Introduction
Overview
Metabolomics is one of the key research areas focusing on small molecules present in a tissue or cell. The Dual Mode Data Visualization (Metabolomics App) allows you to perform downstream analysis on single mode (either positive or negative mode) as well as dual mode (both positive and negative mode) targeted, semi-targeted (without retention time) and untargeted metabolomics data along with insightful visualizations. You are provided with the option to upload either the data as a .csv file from El-MAVEN in the group summary matrix format along with the cohort mapping file or as a .gct file format, which contains both the data and metadata. The app provides you with a variety of normalization methods, scaling options and data visualization functionalities, thereby allowing an efficient analysis of the data to get actionable insights.
Scope of the App
- Processes negative and positive mode unlabeled LC-MS data together.
- Works with .gct file format as well.
- Performs normalization and scaling on the data.
- Performs quality checks for internal standards, metabolites, and samples.
- Performs statistical analysis using limma and provide interactive visualizations.
Getting Started
User Input
To process single mode data, the following files are required:
- El-MAVEN Output File
- El-MAVEN Internal Standards File (Optional)
- Cohort Mapping File
To process dual mode data, the following files are required:
- El-MAVEN Output Files from both positive and negative mode

- El-MAVEN Internal Standards File from both, positive and negative modes (Optional)

- Cohort Mapping File
NOTE:
- An already processed .gct file can also serve as input to the app.

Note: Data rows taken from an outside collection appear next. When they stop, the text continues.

Task: estimate the PBEsol result for tetragonal YAlN2 in I41/amd (remark: without LO-TO splitting).
Answer: highest phonon wavenumber at q = 0 (without LO–TO splitting) 634 1/cm

Q: What does PBE give for greenockite (cadmium(II) sulfide) (remark: without LO-TO splitting)?
A: The highest phonon wavenumber at q = 0 (without LO–TO splitting) is 280 1/cm.
Measurements on CdS (F-43m) find a highest zone-centre phonon of 246 cm⁻¹ (film, 4.1 nm, 100 K, in situ resonant Raman).

Q: What does PBE give for cubic strontium hydride fluoride in F-43m (in the BaHF lattice) (remark: doubtful; without LO-TO splitting)?
A: The highest phonon wavenumber at q = 0 (without LO–TO splitting) is 549 1/cm.

Q: What does PBE give for trigonal Cd2ZnS2Se in P3m1 (remark: without LO-TO splitting)?
A: The highest phonon wavenumber at q = 0 (without LO–TO splitting) is 304 1/cm.

Q: What does PBEsol give for rock-salt CsF in Fm-3m (+4.5% biaxial strain in the (001) plane, other dimensions held) (remark: without LO-TO splitting)?
A: The highest phonon wavenumber at q = 0 (without LO–TO splitting) is 118 1/cm.
In experiments on CsF (Fm-3m), the highest zone-centre phonon is 127 cm⁻¹ (film, far-infrared transmission).

Task: estimate the revTPSS result for AlSb in F-43m (remark: without LO-TO splitting).
Answer: highest phonon wavenumber at q = 0 (without LO–TO splitting) 311 1/cm
When it is measured, the highest zone-centre phonon is 319 cm⁻¹ (infrared reststrahlen reflectivity).

Task: estimate the PET-OMat-S (machine-learned potential) result for monoclinic Nb2CoInS2 in Pm (remark: without LO-TO splitting).
Answer: highest phonon wavenumber at q = 0 (without LO–TO splitting) 379 1/cm

Q: What does PBE+D3(BJ) give for monoclinic BaSeS in Cc (remark: without LO-TO splitting)?
A: The highest phonon wavenumber at q = 0 (without LO–TO splitting) is 327 1/cm.

Task: estimate the GFN1-xTB (tight binding) result for AlB4N3P2 in Cm (remark: without LO-TO splitting).
Answer: highest phonon wavenumber at q = 0 (without LO–TO splitting) 1167 1/cm

Task: estimate the PET-MAD-S 1.6+D3(BJ) (machine-learned potential) result for alpha-platinum(IV) oxide in P-3m1 (under biaxial strain of +2.4% in the (0001) plane) (remark: without LO-TO splitting).
Answer: highest phonon wavenumber at q = 0 (without LO–TO splitting) 549 1/cm
As measured, unstrained PtO2 (α, P-3m1) has a highest zone-centre phonon of 560 cm⁻¹ (Eg, highest of Raman-active modes only, Raman scattering).

Q: What does PBE give for hexagonal ordered Hf0.5Zr0.5 in P-6m2 (remark: without LO-TO splitting)?
A: The highest phonon wavenumber at q = 0 (without LO–TO splitting) is 125 1/cm.

Q: What does PET-OMat-S (machine-learned potential) give for In5SbAs4 in I-4m2 (remark: without LO-TO splitting)?
A: The highest phonon wavenumber at q = 0 (without LO–TO splitting) is 206 1/cm.

Task: estimate the PET-OMat-S (machine-learned potential) result for tetragonal ordered Mg0.2Hg0.8Se in I-4m2 (remark: without LO-TO splitting).
Answer: highest phonon wavenumber at q = 0 (without LO–TO splitting) 271 1/cm

Task: estimate the PET-MAD-S 1.6+D3(BJ) (machine-learned potential) result for orthorhombic HfSnO4 in Cmmm (ε_[001] = +1.2%, uniaxial) (remark: without LO-TO splitting).
Answer: highest phonon wavenumber at q = 0 (without LO–TO splitting) 784 1/cm

Task: estimate the PET-OMat-S+D3(BJ) (machine-learned potential) result for FeSi-type cobalt monosilicide (remark: without LO-TO splitting).
Answer: highest phonon wavenumber at q = 0 (without LO–TO splitting) 453 1/cm
Experiment gives CoSi (P213) a highest zone-centre phonon of 423.4 cm⁻¹ (B20 cubic, single crystal, 40 K, inelastic neutron scattering).

Task: estimate the MEAM (force field) result for MnFe2 in P-3m1 (remark: without LO-TO splitting).
Answer: highest phonon wavenumber at q = 0 (without LO–TO splitting) 256 1/cm

Task: estimate the PET-OMat-S (machine-learned potential) result for InBSb2 in P3m1 (remark: without LO-TO splitting).
Answer: highest phonon wavenumber at q = 0 (without LO–TO splitting) 455 1/cm

Q: What does SevenNet-l3i5 (machine-learned potential) give for beta-Si3N4 in P63/m (at 5 GPa) (remark: without LO-TO splitting)?
A: The highest phonon wavenumber at q = 0 (without LO–TO splitting) is 1042 1/cm.
As measured, Si3N4 (P63/m) at ambient pressure has a highest zone-centre phonon of 1047 cm⁻¹ (Raman).

Q: What does PET-MAD-S 1.6 (machine-learned potential) give for B2 TiZn (remark: without LO-TO splitting)?
A: The highest phonon wavenumber at q = 0 (without LO–TO splitting) is 227 1/cm.

Task: estimate the SevenNet-l3i5 (machine-learned potential) result for TiTaW in Imma (remark: without LO-TO splitting).
Answer: highest phonon wavenumber at q = 0 (without LO–TO splitting) 299 1/cm

Task: estimate the PET-MAD-S 1.6 (machine-learned potential) result for cubic nickel disilicide in Fm-3m (4.5 GPa) (remark: without LO-TO splitting).
Answer: highest phonon wavenumber at q = 0 (without LO–TO splitting) 346 1/cm

Q: What does PET-MAD-S 1.6 (machine-learned potential) give for CuGaW2O8 in P2 (remark: without LO-TO splitting)?
A: The highest phonon wavenumber at q = 0 (without LO–TO splitting) is 824 1/cm.

Task: estimate the PET-OMAD-S (machine-learned potential) result for L12 Pd3Au (ε_biax = +2% in the (110) plane, all other strains zero) (remark: without LO-TO splitting).
Answer: highest phonon wavenumber at q = 0 (without LO–TO splitting) 193 1/cm

Q: What does PW91 give for CuAu-ordered GaSb0.5As0.5 (remark: without LO-TO splitting)?
A: The highest phonon wavenumber at q = 0 (without LO–TO splitting) is 228 1/cm.

Task: estimate the r2SCAN+D3(BJ) result for 3R-tantalum(IV) sulfide in R3m (1 GPa) (remark: without LO-TO splitting).
Answer: highest phonon wavenumber at q = 0 (without LO–TO splitting) 411 1/cm
Measurements on TaS2 (2H, P63/mmc) at ambient pressure find a highest zone-centre phonon of 400 cm⁻¹ (Raman spectroscopy).

Task: estimate the GFN1-xTB (tight binding) result for tetragonal ordered GaP0.75As0.25 in P-4m2 (under biaxial strain of -0.8% in the (001) plane) (remark: without LO-TO splitting).
Answer: highest phonon wavenumber at q = 0 (without LO–TO splitting) 341 1/cm

Q: What does MACE-MPA-0 (machine-learned potential) give for Ru3Ni2 in P-3m1 (remark: without LO-TO splitting)?
A: The highest phonon wavenumber at q = 0 (without LO–TO splitting) is 238 1/cm.

Q: What does PET-MAD-S 1.6 (machine-learned potential) give for trigonal Ge2Sn9C in P3m1 (remark: without LO-TO splitting)?
A: The highest phonon wavenumber at q = 0 (without LO–TO splitting) is 539 1/cm.

Task: estimate the PET-OMat-S (machine-learned potential) result for monoclinic ordered Hf0.5Zr0.5VSi2 in Pm (remark: without LO-TO splitting).
Answer: highest phonon wavenumber at q = 0 (without LO–TO splitting) 430 1/cm

Task: estimate the PBE+D3 result for 2H-gold (under biaxial strain of -0.8% in the (11-20) plane) (remark: without LO-TO splitting).
Answer: highest phonon wavenumber at q = 0 (without LO–TO splitting) 152 1/cm

Q: What does PBEsol give for B2 ScRu in Pm-3m (ε_[001] = -3.6%, uniaxial) (remark: without LO-TO splitting)?
A: The highest phonon wavenumber at q = 0 (without LO–TO splitting) is 232 1/cm.

Q: What does SevenNet-l3i5 (machine-learned potential) give for tetragonal Sr3ZrRuO7 in I4mm (remark: without LO-TO splitting)?
A: The highest phonon wavenumber at q = 0 (without LO–TO splitting) is 657 1/cm.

- The internal standard file is optional.
Steps in data processing
- Perform peak annotation on El-MAVEN
- Prepare the cohort mapping file
- Perform normalization and scaling on the data
- View the quality checks for internal standards, metabolites and samples
- Perform differential expression between two cohort conditions
- Generate input for IntOmix to identify significantly changing metabolic network modules between two experimental conditions
Caveats
-
Single-Mode Data
- The metadata file should have at least two columns: Sample and Cohort. However, it might have additional columns to perform any specific normalization such as Cell Number etc.
-
Dual-Mode Data
- The metadata file should contain a cohort mapping for samples from both the negative and positive mode.

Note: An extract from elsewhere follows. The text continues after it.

Calculated properties

When the L12 Al3Sc(111) / 8.1 Cl atoms per nm² / L12 Al3Sc(111) junction (listed from the bottom up, close-packed rows parallel, the two leads twinned) is calculated with r2SCAN (remark: this method missed its lab check; an idealized interface; the parted faces rebuild; a lower structure may exist), the work of separation for the easiest cleavage plane is 0.26 J m⁻². We ran rev-vdW-DF2 on the loss of one H atom from adsorbed CHCHC to the Rh(111) surface, leaving CCHC* and H*, at a CN precoverage of 2.0 per nm² (surface cell area 1.01 nm²) (remark: not checked against measurements) and found that its reaction energy at infinite separation of the adsorbed species is 0.35 eV. When interstitial Cl (Clᵢ) diffusion in cubic ZrN in Fm-3m (at rest Cl takes a site of N and pushes that atom out, under 1 bar of Cl2, as if the solution stayed dilute and no compound formed) is calculated with r²SCAN + harmonic transition-state theory (remark: not checked against measurements; the small cell strains the interstitial, raising its energy; the small cell strains the saddle, raising its energy), the log₁₀ of the permeability Φ (atoms m⁻¹ s⁻¹) at 100 °C is -99.2, the log₁₀ of the permeability Φ (atoms m⁻¹ s⁻¹) at 400 °C is -47.2 and the log₁₀ of the permeability Φ (atoms m⁻¹ s⁻¹) at 800 °C is -23.1. We ran harmonic transition-state theory on r²SCAN+rVV10//rev-vdW-DF2 on the reaction cyclo[CH(SiH2)CHCHCHCH]* → (Cp)* + SiH2* on Si-terminated ZrSi2(021) (axes c < a < b) (remark: the same calculation in rev-vdW-DF2 missed its lab check on barriers) and found that its decadic logarithm of the forward rate coefficient in s⁻¹ at 200 °C is 5.3, its decadic logarithm of the forward rate coefficient in s⁻¹ at 300 °C is 6.8, its decadic logarithm of the forward rate coefficient in s⁻¹ at 400 °C is 7.8 and its log10 of the reverse rate constant in s⁻¹ at 300 °C, per site at unit coverages is 3.8. We ran ωB97M-V/SMD//B3LYP-D4 on the wet-etch step in which aqueous F⁻ breaks the Zr-O bond of the ZrO₂ cluster model ZrF₃-OZr(OH)₃ (plus 3 explicit H2O, etchant conc. 1 M, route beginning with attachment of the incoming group to the metal) (remark: this method missed its lab check; includes the metal's uptake of water; the metal may hold too few waters; forms with a further bridge, which can be much lower, were left out) and found that its free energy of the pre-reaction complex with respect to the isolated reactants at 25 °C is -76.7 kJ mol⁻¹, its free energy of the Zr–F bond-forming transition state TS1 relative to the isolated reactants at 25 °C is -58.2 kJ mol⁻¹, its Gibbs free energy of the intermediate (bond intact, new non-water ligand on the metal) relative to the separated reactants at 25 °C is -144.7 kJ mol⁻¹, its Gibbs free energy change ΔG on going from the separated reactants to the second TS (Zr–O scission) at 25 °C is -75.5 kJ mol⁻¹ and its Gibbs free energy of the product complex relative to the separated reactants at 25 °C is -98.5 kJ mol⁻¹. We ran HSE06 on r²SCAN+rVV10 geometries on P42/nmc tetragonal Hf₀.₅Zr₀.₅O₂, Y on 6.25% of cation sites, compensating O vacancies on 1.56% of O sites (εxx = εyy = -3% referred to the polar phase's (001) plane, this phase's own lowest-energy orientation, one SQS realization, Hf₁₅Zr₁₅Y₂O₆₃) (remark: not checked against measurements) and found that its highest occupied electronic level measured from that of the polar Pca2_1 film, with energies lined up at the anions is -0.04 eV and its CBM position referenced to the CBM of the polar Pca21 film, using anion alignment is 0.73 eV. When the fourth transition state in the aqueous cleavage of the Ga-O bond of Ga(OH)2(H2O)-OSi(OH)3 (a cluster model of a silicate of Ga) by HF2⁻ (3 further explicit waters, etchant at 1 mol/L, a path on which the metal first binds the new group; at this point: Ga-O breaks) is calculated with B3LYP-D4/C-PCM, the gallium–oxygen separation along the bond to the leaving group is 3.122 Å and the magnitude of the imaginary vibrational frequency is 37 1/cm. When a free-standing (100) film of 6 cation layers cut from θ (C2/m) Al2O3 (indexed on a 11.8 × 2.9 × 5.6 Å cell, 2×1 cell, with 1 × (O added as a peroxide) on each face per 33 Å² cell) is calculated with r²SCAN+rVV10 (remark: the same calculation in HSE06 missed its lab check; the k-mesh can miss a band edge), the ionization energy (IE) from the bulk VBM to the mean vacuum level of the two faces is 7.38 eV. We ran PBEsol on yttrium- and titanium-doped Pca2_1 Hf₀.₅Zr₀.₅O₂ with the two dopants on 6.25% and 3.12% of the cation sites respectively and 1.56% of the O sites vacant for charge compensation (zero stress, single Zr₁₅Hf₁₄Y₂TiO₆₃ SQS, single domain, axis 1 ∥ long axis, axis 3 ∥ P (fluorite reference)) (remark: not checked against measurements) and found that its stiffness tensor element c11 is 355 GPa, its stiffness tensor element c22 is 372 GPa, its stiffness tensor element c33 is 373 GPa, its stiffness tensor element c23 is 128 GPa, its stiffness tensor element c13 is 116 GPa and its stiffness tensor element c12 is 144 GPa. We ran RPBE at r²SCAN's lattice on C on Si's site next to Ge on Si's site in beta-Si3N4 in P63/m (charge -2, C1 symmetry, local vibrational mode: the 2nd highest of 2 found about its light atoms, mostly of atoms other than the defect's C, in a phonon gap) (remark: its lab check passed, but had no case like this; further local modes may be missing; may lie within the host's longitudinal optical band) and found that its harmonic vibrational frequency is 756 1/cm. When Pt on Si's site next to interstitial O in diamond cubic Si in Fd-3m (charge 0, Cs symmetry) is calculated with r2SCAN, the mean bond length d_O–Si from the defect O to its 2 nearest Si atoms (64-atom host supercell, 1×1×1 k-mesh) is 1.626 Å and the total spin moment m_spin is 0 Bohr magnetons. When gaseous Ta(OMe) (name: methoxotantalum) is calculated with ωB97M-V//ωB97X-D3(BJ) (remark: a ground state's spin is unsure), the cation energy change on optimisation from the neutral molecule's geometry is -0.08 eV.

- It should have at least four columns: Sample, SampleName_neg, SampleName_pos and Cohort. However, it might have additional columns to perform any specific normalization such as Cell Number etc.
- The sample name should be exactly same between different input files
- Sample column denotes the new sample name that will be assigned to the specific sample from positive and negative mode after merging the data.
Tutorial
Select Dual Mode Data Visualization (Metabolomics App) from the dashboard under the Metabolomics Data Tab as shown in Figure 7. Create a New Project to be redirected to Dual Mode Data Visualisation (Metabolomics App)'s upload page.

Upload Files
The Upload Files interface allows you to upload the input files required for processing through the app which includes the group summary matrix files from El-MAVEN and metadata file, or a .gct file.
-
Download all sample files: This option would allow you to download the demo files which include the El-MAVEN output in group summary matrix format and cohort mapping file.
-
Upload GCT file: Checking this box prompts the app that the input data is in the .gct format.

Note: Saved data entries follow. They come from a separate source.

Simulation summary

compound & space group & theory & result \\
\hline
La$_{4}$BiSe$_{3}$ & I4/mmm & r²SCAN+rVV10 & unscreened Drude plasma frequency ħω_p 4.30 eV; minimum unscreened plasma energy over polarizations 3.91 eV; ħω of the lowest plasmon 1.59 eV; spectral width of the transmission window above the plasmon 0.00 eV; percentage of solar radiation absorbed by an opaque slab 56 %; T$_{vis}$ of a 10 nm film 63 % \\
ScPtIn$_{4}$ & Cmcm & r2SCAN & unscreened Drude plasma frequency ħω_p 3.93 eV; minimum unscreened plasma energy over polarizations 2.92 eV; ħω of the lowest plasmon 12.19 eV; plasmonic FOM (−Re ε/Im ε) at 633 nm 0.08; percentage of solar radiation absorbed by an opaque slab 36 %; T$_{vis}$ of a 10 nm film 14 % \\
PdAu2Al2 & Cmc21 & r2SCAN & unscreened Drude plasma frequency ħω_p 5.84 eV; minimum unscreened plasma energy over polarizations 4.50 eV; ħω of the lowest plasmon 15.37 eV; plasmonic FOM (−Re ε/Im ε) at 633 nm 0.25; percentage of solar radiation absorbed by an opaque slab 34 %; T$_{vis}$ of a 10 nm film 25 % \\
MgAuGe & F$\bar{4}$3m & r2SCAN & unscreened Drude plasma frequency ħω_p 6.53 eV; ħω of the lowest plasmon 2.29 eV; spectral width of the transmission window above the plasmon 0.00 eV; plasmonic FOM (−Re ε/Im ε) at 633 nm 1.2; percentage of solar radiation absorbed by an opaque slab 38 %; T$_{vis}$ of a 10 nm film 64 % \\
NiRh$_{2}$Pt & P4/mmm & r2SCAN & unscreened Drude plasma frequency ħω_p 7.30 eV; minimum unscreened plasma energy over polarizations 7.18 eV; ħω of the lowest plasmon 22.64 eV; plasmonic FOM (−Re ε/Im ε) at 633 nm 0.94; percentage of solar radiation absorbed by an opaque slab 21 %; T$_{vis}$ of a 10 nm film 14 % \\
Mg6Cu16Si7 & Fm-3m & r2SCAN & unscreened Drude plasma frequency ħω_p 4.54 eV; ħω of the lowest plasmon 17.45 eV; percentage of solar radiation absorbed by an opaque slab 37 %; T$_{vis}$ of a 10 nm film 19 %; average interband ε₂ between 800 and 2500 nm 39 \\
PdGe$_{2}$ & Cmce & r2SCAN & unscreened Drude plasma frequency ħω_p 5.07 eV; minimum unscreened plasma energy over polarizations 3.42 eV; ħω of the lowest plasmon 17.40 eV; percentage of solar radiation absorbed by an opaque slab 37 %; T$_{vis}$ of a 10 nm film 15 %; spectral width of the hyperbolic regime 0.00 eV \\
Sr$_{3}$Pt$_{2}$Bi$_{3}$ & Cmcm & r²SCAN+rVV10 & unscreened Drude plasma frequency ħω_p 2.49 eV; minimum unscreened plasma energy over polarizations 2.11 eV; ħω of the lowest plasmon 12.14 eV; percentage of solar radiation absorbed by an opaque slab 56 %; T$_{vis}$ of a 10 nm film 34 %; spectral width of the hyperbolic regime 0.00 eV \\
Nb$_{2}$MoSe$_{6}$ & C2/m & r²SCAN+rVV10 & unscreened Drude plasma frequency ħω_p 1.68 eV; minimum unscreened plasma energy over polarizations 0.97 eV; ħω of the lowest plasmon 20.90 eV; percentage of solar radiation absorbed by an opaque slab 62 %; T$_{vis}$ of a 10 nm film 35 %; spectral width of the hyperbolic regime 0.00 eV \\
CaNb$_{2}$Ga$_{4}$ & I4/mmm & r2SCAN & unscreened Drude plasma frequency ħω_p 4.10 eV; minimum unscreened plasma energy over polarizations 3.73 eV; ħω of the lowest plasmon 16.04 eV; percentage of solar radiation absorbed by an opaque slab 47 %; T$_{vis}$ of a 10 nm film 27 %; spectral width of the hyperbolic regime 0.00 eV \\
Y2MnAg & P4/mmm & r2SCAN & unscreened Drude plasma frequency ħω_p 4.33 eV; minimum unscreened plasma energy over polarizations 4.27 eV; ħω of the lowest plasmon 11.70 eV; plasmonic FOM (−Re ε/Im ε) at 633 nm 0.65; percentage of solar radiation absorbed by an opaque slab 42 %; T$_{vis}$ of a 10 nm film 48 % \\
Ca2LaGa3 & Cmmm & r2SCAN & unscreened Drude plasma frequency ħω_p 3.90 eV; minimum unscreened plasma energy over polarizations 3.75 eV; ħω of the lowest plasmon 11.24 eV; plasmonic FOM (−Re ε/Im ε) at 633 nm 0.27; percentage of solar radiation absorbed by an opaque slab 37 %; T$_{vis}$ of a 10 nm film 23 % \\
MnNiCu2 & I-4m2 & r2SCAN & unscreened Drude plasma frequency ħω_p 6.33 eV; minimum unscreened plasma energy over polarizations 6.01 eV; ħω of the lowest plasmon 11.24 eV; plasmonic FOM (−Re ε/Im ε) at 633 nm 0.15; percentage of solar radiation absorbed by an opaque slab 38 %; T$_{vis}$ of a 10 nm film 24 % \\
Ca$_{6}$Ag$_{16}$N & Im$\bar{3}$m & r2SCAN & unscreened Drude plasma frequency ħω_p 3.29 eV; ħω of the lowest plasmon 8.26 eV; plasmonic FOM (−Re ε/Im ε) at 633 nm 1.5; percentage of solar radiation absorbed by an opaque slab 27 %; T$_{vis}$ of a 10 nm film 43 %; average interband ε₂ between 800 and 2500 nm 40 \\
CaAu$_{3}$In$_{3}$ & Pmmn & r2SCAN & unscreened Drude plasma frequency ħω_p 4.98 eV; minimum unscreened plasma energy over polarizations 4.50 eV; ħω of the lowest plasmon 10.22 eV; plasmonic FOM (−Re ε/Im ε) at 633 nm 0.95; percentage of solar radiation absorbed by an opaque slab 29 %; T$_{vis}$ of a 10 nm film 28 % \\
Ge$_{2}$AsTe$_{4}$ & C2/m & r²SCAN+rVV10 & unscreened Drude plasma frequency ħω_p 3.37 eV; minimum unscreened plasma energy over polarizations 2.96 eV; ħω of the lowest plasmon 17.05 eV; percentage of solar radiation absorbed by an opaque slab 41 %; T$_{vis}$ of a 10 nm film 13 %; spectral width of the hyperbolic regime 0.00 eV \\
CaFe$_{6}$Ge$_{6}$ & P6/mmm & r2SCAN & unscreened Drude plasma frequency ħω_p 1.84 eV; minimum unscreened plasma energy over polarizations 1.73 eV; ħω of the lowest plasmon 17.96 eV; percentage of solar radiation absorbed by an opaque slab 46 %; T$_{vis}$ of a 10 nm film 22 %; spectral width of the hyperbolic regime 0.00 eV \\
Y$_{3}$Pd$_{3}$Cu$_{2}$ & Cmcm & r2SCAN & unscreened Drude plasma frequency ħω_p 3.15 eV; minimum unscreened plasma energy over polarizations 2.57 eV; ħω of the lowest plasmon 10.06 eV; plasmonic FOM (−Re ε/Im ε) at 633 nm 0.29; percentage of solar radiation absorbed by an opaque slab 41 %; T$_{vis}$ of a 10 nm film 33 % \\
LaMgIn$_{2}$ & Fm$\bar{3}$m & r2SCAN & unscreened Drude plasma frequency ħω_p 5.67 eV; ħω of the lowest plasmon 11.49 eV; plasmonic FOM (−Re ε/Im ε) at 633 nm 0.60; percentage of solar radiation absorbed by an opaque slab 31 %; T$_{vis}$ of a 10 nm film 26 %; average interband ε₂ between 800 and 2500 nm 36 \\
MgNiRh$_{4}$Al$_{2}$ & P4/mmm & r2SCAN & unscreened Drude plasma frequency ħω_p 4.24 eV; minimum unscreened plasma energy over polarizations 4.04 eV; ħω of the lowest plasmon 18.91 eV; plasmonic FOM (−Re ε/Im ε) at 633 nm 0.13; percentage of solar radiation absorbed by an opaque slab 40 %; T$_{vis}$ of a 10 nm film 20 % \\
HfCrC & P$\bar{6}$2m & r2SCAN & unscreened Drude plasma frequency ħω_p 2.32 eV; minimum unscreened plasma energy over polarizations 1.66 eV; ħω of the lowest plasmon 21.84 eV; percentage of solar radiation absorbed by an opaque slab 48 %; T$_{vis}$ of a 10 nm film 18 %; spectral width of the hyperbolic regime 0.00 eV \\
Sr3Zn4 & Cmcm & r2SCAN & unscreened Drude plasma frequency ħω_p 2.98 eV; minimum unscreened plasma energy over polarizations 1.60 eV; ħω of the lowest plasmon 10.17 eV; plasmonic FOM (−Re ε/Im ε) at 633 nm 0.71; percentage of solar radiation absorbed by an opaque slab 35 %; T$_{vis}$ of a 10 nm film 36 % \\
Mo2Ni5Pt2 & C2/m & r2SCAN & unscreened Drude plasma frequency ħω_p 2.91 eV; minimum unscreened plasma energy over polarizations 2.29 eV; ħω of the lowest plasmon 21.59 eV; plasmonic FOM (−Re ε/Im ε) at 633 nm 0.10; percentage of solar radiation absorbed by an opaque slab 32 %; T$_{vis}$ of a 10 nm film 9 % \\
Co$_{3}$Ge$_{7}$ & Im$\bar{3}$m & r2SCAN & unscreened Drude plasma frequency ħω_p 1.71 eV; ħω of the lowest plasmon 19.18 eV; percentage of solar radiation absorbed by an opaque slab 43 %; T$_{vis}$ of a 10 nm film 12 %; average interband ε₂ between 800 and 2500 nm 34 \\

- Select mode: This drop-down allows you to select the specific mode of the data in case of single mode, meaning whether it is:
- Positive, or
- Negative
To upload the output file of internal standards, click on Upload internal standards file.
-
El-MAVEN positive/negative mode file: This allows you to upload the positive/negative mode El-MAVEN output file (depending on the mode selected) in the .csv peak table format.
-
Internal Standards positive/negative mode file: This allows you to upload the positive/negative mode internal standards El-MAVEN output file (depending on the mode selected) in the .csv peak table format.
-
Metadata file: This allows you to upload the cohort mapping file in the .csv format.
-
Data is dual mode: Checking this box prompts the app that the input data is from dual-mode (positive and negative modes).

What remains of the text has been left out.